### [Problem to work on]
According to the Metallica and Guitar Hero article, which Metallica song appeared on the Rock Band 2 track list that Harmonix released?

### [Source extract]
━━━━━━

Metallica and Guitar Hero?

Metallica has only recently embraced the music video game genre, such as Guitar Hero and Rock Band, as a medium for their music, but now that they have they have gone the whole way. First it was only their classic single “One” for Guitar Hero III and a little later “Enter Sandman” for Rock Band. They followed that up with a downloadable Rock Band track pack including the blistering “Blackened,” the melodic “Ride the Lightning” and seemingly never ending “…And Justice for All.”

That was last year. This year they’ve gone even further. It started with news of an Activision filing to the Securities and Exchange Commission (SEC) stating that they were going to be releasing several titles with the Guitar Hero name in the 2009 fiscal year. That begins April 1st 2008 and ends March 31st 2009. Don’t ask, I don’t get it either. Among them was Guitar Hero: Metallica, most likely in the same vein as Guitar Hero: Aerosmith. Later confirmed at Microsoft’s E3 press conference.  At the same event, Harmonix released the Rock Band 2 track list to the public. On it was Metallica’s “Battery.”

This Friday, to coincide with their new album, “Death Magnetic” hitting store shelves, the whole thing will be available for download for Guitar Hero III. Now we knew this already, but here’s the new information. It will be forward compatible with Guitar Hero: World Tour. I remember reading earlier that it would be available for download for both games and as separate entities. Either that was an error or Activision decided to get their act together. I hope the latter, meaning we’ll continue to get good decisions from them.

━━━━━━

### [Source data]
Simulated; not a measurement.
{"formula": "Lu6RuO12", "space_group": "R-3", "property": "plasma frequency and Fermi velocity", "method": {"name": "r²SCAN", "program": "The DFT code and BoltzTraP2 26.3.1", "known_error": "In our tests on 28 metals, its plasma frequencies missed the measured ones by 13% in the median and were mostly too high, most of all in the magnets Fe and FeSn, at 1.7 and 2.6 times the measured."}, "notes": ["BoltzTraP2 interpolated the bands from 426 irreducible k-points. The sums over the Fermi surface are at 300 K, without spin–orbit coupling. The plasma frequency is Drude's, unscreened. All electrons are taken to have one mean free path λ, which isn't calculated. Correlations that make electrons heavier are left out.", "These are the figures of the magnetic order that is given, and can change much with that order.", "The remaining notes are on the crystal's structure and ground state.", "Without a U, r²SCAN can turn an insulating oxide or halide with moments into a metal.", "r²SCAN can give a metal moments that are too large, or that the real one lacks, and can choose the wrong order."], "caution": "The crystal's structure or ground state is in some doubt; see the notes after the results.", "structure": {"cell": {"a": 9.555, "c": 9.088}, "sites": [["Lu", "18f", 0.0436, 0.2567, 0.6453], ["Ru", "3a", 0, 0, 0], ["O", "18f", 0.0326, 0.2217, 0.3992], ["O", "18f", 0.0392, 0.1895, 0.8875]], "relaxed_in": "r²SCAN", "starting_structure": "a guess, made by putting other elements into another crystal's structure, and relaxing or resizing it with learned potentials"}, "values": {"plasma_frequency_eV": 0.93, "rms_fermi_velocity_1e5_m_per_s": 0.87, "resistivity_times_mean_free_path_1e-16_ohm_m2": 52.5, "lowest_plasma_frequency_eV": 0.92, "highest_plasma_frequency_eV": 0.96, "resistivity_times_mean_free_path_along_best_axis_1e-16_ohm_m2": 50.0, "resistivity_times_mean_free_path_along_worst_axis_1e-16_ohm_m2": 53.8, "spin_polarisation_of_current_percent": 100}, "ground_state": {"method": "r²SCAN", "program": "dft", "energy_above_hull_meV_per_atom": 3, "magnetic_order": "ferromagnetic"}, "notes_on_the_results": {"notes": ["The plasma frequency is 0.92 eV in the ab plane and 0.96 along c, with a root mean square of 0.93.", "The resistivity times λ is 53.8 × 10⁻¹⁶ Ω m² in the ab plane and 50.0 along c, with a harmonic mean of 52.5.", "The mean plasma frequency is 0.93 eV for the majority spin and 0.03 eV for the minority spin, which add in squares. In these sums the two spins have 0.55 and 0.00 states per eV and atom. With one relaxation time, the current's spin polarisation is 100%, in favour of the majority spin.", "The remaining notes are on the crystal's structure and ground state.", "The Ru ions lie on a symmetry axis and, by a rough count from the net moment, may have their d level partly filled. Uniform strains that split it led to no clearly lower state, but no run started from a Jahn–Teller distortion that alternates from ion to ion. So r²SCAN could have missed a gap that needs such a distortion, or an order of the orbitals or charges.", "The ground state's Fermi level lies about 0.1 eV below a gap of about 1.1 eV, with 1 hole between them for every 19 atoms.", "The ground state leaves out spin–orbit coupling, which is strong on Ru, and can change or remove the moments, and with them the order and any gap."]}, "run_times": {"this_property": ["r²SCAN single point with band energies, 8 runs (19 atoms, 8×8×8 k-mesh, spin-polarised): from 80 s (bands at 56 k-points) to 2.1 min (bands at 213 k-points) on 16 vCPUs (AMD EPYC), summing to 14 min.", "BoltzTraP2, band interpolation and Boltzmann transport, 3 runs (19 atoms, 9 bands): from 4 s (56 irreducible k-points) to 4 s (426 irreducible k-points) on 4 vCPUs (Intel Xeon), summing to 12 s.", "Together these used 3.9 vCPU-hours."]}}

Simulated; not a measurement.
{"formula": "K2MgHfTe4", "space_group": "P2/m", "property": "orbital make-up of the electronic states", "method": {"name": "r²SCAN+rVV10, with Löwdin's projections of the states", "program": "our DFT code", "known_error": "In our tests on 61 crystals, our DFT code and VASP agreed within 0.05 eV on a centre and 1 point on a share nine times in ten, but another choice of orbitals often changes a share by 10 to 60% of itself, and typically moves a centre by 0.1 eV, or by 0.3 for an early metal's d and 0.7 for a metal's p."}, "notes": ["Our DFT code projects the states on free atoms' orbitals, made orthogonal by Löwdin's method, and our own script averages over energy, so counts and shares are approximate.", "A shell's centre is the mean energy of the middle 80% of its filled states, over all its element's atoms, and its marks are the means around their 10% and 90% points. Its count includes its share of the bonds, so a formally empty shell has one too.", "Energies are from the valence-band top, and states are counted down to −17 eV. A shell may have gaps between its marks, so its centre is a mean and needn't be a level. Weight in a distant band can pull a mark far out, and the centre too.", "The shares of the highest filled and the lowest empty state are means over any states that are degenerate with them. Those within 0.3 eV can differ, since a flatter band nearby can outweigh that state.", "The rest of the states lies in shells that aren't named, such as most elements' outer s, or in no orbital, as between the atoms. Most metals' empty p shells aren't projected on, so their neighbours' counts and shares take in part of that weight.", "These states are calculated without spin–orbit coupling, which would split Hf 5d and Te 5p.", "The remaining notes are on the crystal's structure and ground state.", "Without spin–orbit coupling, a narrow gap in r²SCAN+rVV10 of a compound of Sb, Te, Hg or Tl can be too wide as well as too narrow.", "With spin–orbit coupling a gap in r²SCAN+rVV10 is usually too narrow, so it needn't be nearer the real one than the gap without."], "structure": {"cell": {"a": 7.467, "b": 4.255, "c": 8.416, "beta": 107.1}, "sites": [["K", "1a", 0, 0, 0], ["K", "1e", 0.5, 0.5, 0], ["Mg", "1f", 0, 0.5, 0.5], ["Hf", "1g", 0.5, 0, 0.5], ["Te", "2m", 0.2396, 0, 0.6964], ["Te", "2n", 0.2747, 0.5, 0.2983]], "relaxed_in": "r²SCAN+rVV10", "starting_structure": "a calculated one from the Alexandria database"}, "values": {"filled_shells": {"K 3p": {"electrons_per_atom": 6.0, "centre_eV": -14.19, "lower_mark_eV": -14.5, "upper_mark_eV": -13.9}, "Hf 5d": {"electrons_per_atom": 2.6, "centre_eV": null, "lower_mark_eV": null, "upper_mark_eV": -1.3}, "Te 5s": {"electrons_per_atom": 1.8, "centre_eV": -10.52, "lower_mark_eV": -11.2, "upper_mark_eV": -9.1}, "Te 5p": {"electrons_per_atom": 4.9, "centre_eV": -2.07, "lower_mark_eV": -3.7, "upper_mark_eV": -0.7}}, "shares_within_0.3_eV_of_the_valence_band_top_percent": {"Te 5p": 95, "Hf 5d": 2, "the rest": 3}, "shares_within_0.3_eV_of_the_conduction_band_bottom_percent": {"Hf 5d": 79, "Te 5p": 9, "Te 5s": 1, "the rest": 11}, "shares_of_the_highest_filled_state_percent": {"Te 5p": 98, "the rest": 2}, "shares_of_the_lowest_empty_state_percent": {"Hf 5d": 82, "Te 5p": 4, "Te 5s": 1, "the rest": 13}}, "ground_state": {"method": "r²SCAN+rVV10", "program": "our DFT code", "energy_above_hull_meV_per_atom": 4, "magnetic_order": "none"}, "notes_on_the_results": {"notes": ["Part of Hf 5d lies far down, among the s bands, which pull its lower mark down to −8.4 eV, and can pull its centre too, which comes out at −2.92 eV, so neither is given as a value.", "The highest energy at which K 3p holds most of the states is −13.88 eV, and the next band begins 0.45 eV above that."]}, "run_times": {"this_property": ["Our DFT code, r²SCAN+rVV10 single point with density of states (8 atoms, 112 k-points, 728-point k-mesh for the density of states): 36 s on 16 vCPUs (Intel Xeon)."]}}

━━━━━━

### [Reply to the task]
“Battery”